▶ _PROMPT_:
Locate the line that contains "## LiBiHfPbO6 (F-43m), at 9 GPa" in the entries below, then repeat it and every following line through the line that contains "At the DFT-PBEsol level, a (100) slab of orthorhombic", exactly, and no others.
[[ GIVEN DATA, beginning ]]
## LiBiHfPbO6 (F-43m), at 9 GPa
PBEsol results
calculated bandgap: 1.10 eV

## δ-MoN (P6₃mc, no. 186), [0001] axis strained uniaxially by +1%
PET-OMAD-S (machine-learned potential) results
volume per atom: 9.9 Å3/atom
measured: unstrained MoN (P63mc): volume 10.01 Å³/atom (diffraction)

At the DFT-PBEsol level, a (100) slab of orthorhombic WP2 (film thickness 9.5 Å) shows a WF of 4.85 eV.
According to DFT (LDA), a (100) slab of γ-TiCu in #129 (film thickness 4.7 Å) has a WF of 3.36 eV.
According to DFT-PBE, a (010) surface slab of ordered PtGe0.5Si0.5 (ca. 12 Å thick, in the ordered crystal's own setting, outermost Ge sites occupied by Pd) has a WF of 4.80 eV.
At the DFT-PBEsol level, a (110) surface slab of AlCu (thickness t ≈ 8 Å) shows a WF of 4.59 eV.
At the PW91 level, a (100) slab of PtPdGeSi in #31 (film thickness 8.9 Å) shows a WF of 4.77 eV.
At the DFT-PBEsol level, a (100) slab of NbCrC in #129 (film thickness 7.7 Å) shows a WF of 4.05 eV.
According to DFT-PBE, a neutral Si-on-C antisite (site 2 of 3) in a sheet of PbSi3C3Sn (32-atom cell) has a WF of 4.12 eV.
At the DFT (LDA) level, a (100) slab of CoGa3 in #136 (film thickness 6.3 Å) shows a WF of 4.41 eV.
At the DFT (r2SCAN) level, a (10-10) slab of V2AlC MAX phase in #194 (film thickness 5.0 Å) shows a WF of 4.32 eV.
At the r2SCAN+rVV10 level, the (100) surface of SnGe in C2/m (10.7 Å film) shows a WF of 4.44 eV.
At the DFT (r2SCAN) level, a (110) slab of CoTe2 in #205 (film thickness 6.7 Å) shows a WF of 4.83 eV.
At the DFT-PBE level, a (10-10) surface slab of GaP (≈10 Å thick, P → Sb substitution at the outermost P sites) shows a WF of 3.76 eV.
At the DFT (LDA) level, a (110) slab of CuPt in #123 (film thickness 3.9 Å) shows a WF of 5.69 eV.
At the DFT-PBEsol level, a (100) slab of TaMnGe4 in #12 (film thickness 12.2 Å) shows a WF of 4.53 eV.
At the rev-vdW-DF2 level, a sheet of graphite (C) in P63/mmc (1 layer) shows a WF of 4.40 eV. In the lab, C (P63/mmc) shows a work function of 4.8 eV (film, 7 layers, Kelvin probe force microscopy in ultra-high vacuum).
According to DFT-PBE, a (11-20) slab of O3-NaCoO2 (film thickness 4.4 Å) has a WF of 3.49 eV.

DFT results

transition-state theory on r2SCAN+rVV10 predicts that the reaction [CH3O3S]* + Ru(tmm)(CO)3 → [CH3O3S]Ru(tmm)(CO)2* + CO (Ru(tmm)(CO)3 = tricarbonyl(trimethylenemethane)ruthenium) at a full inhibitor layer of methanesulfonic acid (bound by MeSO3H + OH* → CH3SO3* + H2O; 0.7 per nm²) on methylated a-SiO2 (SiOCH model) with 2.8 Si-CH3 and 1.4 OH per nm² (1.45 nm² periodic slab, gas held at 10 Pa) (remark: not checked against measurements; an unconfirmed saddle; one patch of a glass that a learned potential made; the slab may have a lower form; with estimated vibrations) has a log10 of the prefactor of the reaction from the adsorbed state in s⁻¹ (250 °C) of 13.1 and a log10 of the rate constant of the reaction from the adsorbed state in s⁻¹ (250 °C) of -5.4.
[[ GIVEN DATA, end ]]
[[ GIVEN DATA, beginning ]]
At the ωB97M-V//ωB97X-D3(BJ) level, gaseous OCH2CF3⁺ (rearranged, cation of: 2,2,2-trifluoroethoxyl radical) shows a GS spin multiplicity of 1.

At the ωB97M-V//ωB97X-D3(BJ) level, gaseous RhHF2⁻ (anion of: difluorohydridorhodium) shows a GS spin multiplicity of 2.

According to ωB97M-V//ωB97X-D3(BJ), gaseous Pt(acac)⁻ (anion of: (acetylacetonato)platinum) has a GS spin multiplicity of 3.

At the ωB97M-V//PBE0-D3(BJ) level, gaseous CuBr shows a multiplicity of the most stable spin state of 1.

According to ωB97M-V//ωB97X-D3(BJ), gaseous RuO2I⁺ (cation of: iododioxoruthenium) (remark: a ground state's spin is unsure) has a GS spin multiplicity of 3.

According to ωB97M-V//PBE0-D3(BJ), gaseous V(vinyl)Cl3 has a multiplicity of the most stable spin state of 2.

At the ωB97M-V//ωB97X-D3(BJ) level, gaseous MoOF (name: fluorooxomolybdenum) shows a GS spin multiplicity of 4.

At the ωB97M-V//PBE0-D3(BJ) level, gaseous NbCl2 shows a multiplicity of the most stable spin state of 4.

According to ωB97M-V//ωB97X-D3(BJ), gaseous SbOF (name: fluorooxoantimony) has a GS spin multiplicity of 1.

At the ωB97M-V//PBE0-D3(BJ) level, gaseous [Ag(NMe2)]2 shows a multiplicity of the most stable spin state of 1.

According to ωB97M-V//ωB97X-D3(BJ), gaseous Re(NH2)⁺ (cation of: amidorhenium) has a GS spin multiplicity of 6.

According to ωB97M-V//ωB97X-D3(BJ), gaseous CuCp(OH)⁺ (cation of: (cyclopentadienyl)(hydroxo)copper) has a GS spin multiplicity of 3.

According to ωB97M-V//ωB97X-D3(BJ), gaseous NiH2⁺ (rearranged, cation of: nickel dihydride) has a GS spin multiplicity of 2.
[[ GIVEN DATA, end ]]
[[ GIVEN DATA, beginning ]]
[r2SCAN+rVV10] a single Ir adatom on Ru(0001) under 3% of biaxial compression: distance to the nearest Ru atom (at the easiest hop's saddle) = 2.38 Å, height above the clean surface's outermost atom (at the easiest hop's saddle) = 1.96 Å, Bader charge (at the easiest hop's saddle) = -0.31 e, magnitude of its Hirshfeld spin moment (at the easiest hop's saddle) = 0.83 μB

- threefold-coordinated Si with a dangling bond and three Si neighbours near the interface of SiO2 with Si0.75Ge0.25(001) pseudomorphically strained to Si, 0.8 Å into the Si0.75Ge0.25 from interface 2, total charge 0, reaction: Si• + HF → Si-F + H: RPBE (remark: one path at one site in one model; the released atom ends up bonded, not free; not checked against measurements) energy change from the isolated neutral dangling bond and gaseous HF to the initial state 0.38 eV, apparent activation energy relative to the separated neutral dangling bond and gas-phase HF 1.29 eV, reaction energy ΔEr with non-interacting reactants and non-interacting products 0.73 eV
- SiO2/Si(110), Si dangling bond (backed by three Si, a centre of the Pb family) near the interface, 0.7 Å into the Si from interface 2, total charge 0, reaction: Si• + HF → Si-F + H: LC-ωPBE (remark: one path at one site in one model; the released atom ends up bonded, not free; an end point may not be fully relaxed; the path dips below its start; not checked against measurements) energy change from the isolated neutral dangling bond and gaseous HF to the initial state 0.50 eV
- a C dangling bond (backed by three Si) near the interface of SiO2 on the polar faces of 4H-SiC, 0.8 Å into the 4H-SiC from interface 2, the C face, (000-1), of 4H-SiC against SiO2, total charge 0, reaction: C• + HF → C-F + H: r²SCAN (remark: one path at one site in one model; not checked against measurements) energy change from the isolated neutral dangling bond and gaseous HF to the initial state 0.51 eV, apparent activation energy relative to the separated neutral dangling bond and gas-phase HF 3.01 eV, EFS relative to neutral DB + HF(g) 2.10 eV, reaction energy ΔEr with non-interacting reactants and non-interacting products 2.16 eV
[[ GIVEN DATA, end ]]
▶ _COMPLETED EXERCISE_:
## LiBiHfPbO6 (F-43m), at 9 GPa
PBEsol results
calculated bandgap: 1.10 eV

## δ-MoN (P6₃mc, no. 186), [0001] axis strained uniaxially by +1%
PET-OMAD-S (machine-learned potential) results
volume per atom: 9.9 Å3/atom
measured: unstrained MoN (P63mc): volume 10.01 Å³/atom (diffraction)

At the DFT-PBEsol level, a (100) slab of orthorhombic WP2 (film thickness 9.5 Å) shows a WF of 4.85 eV.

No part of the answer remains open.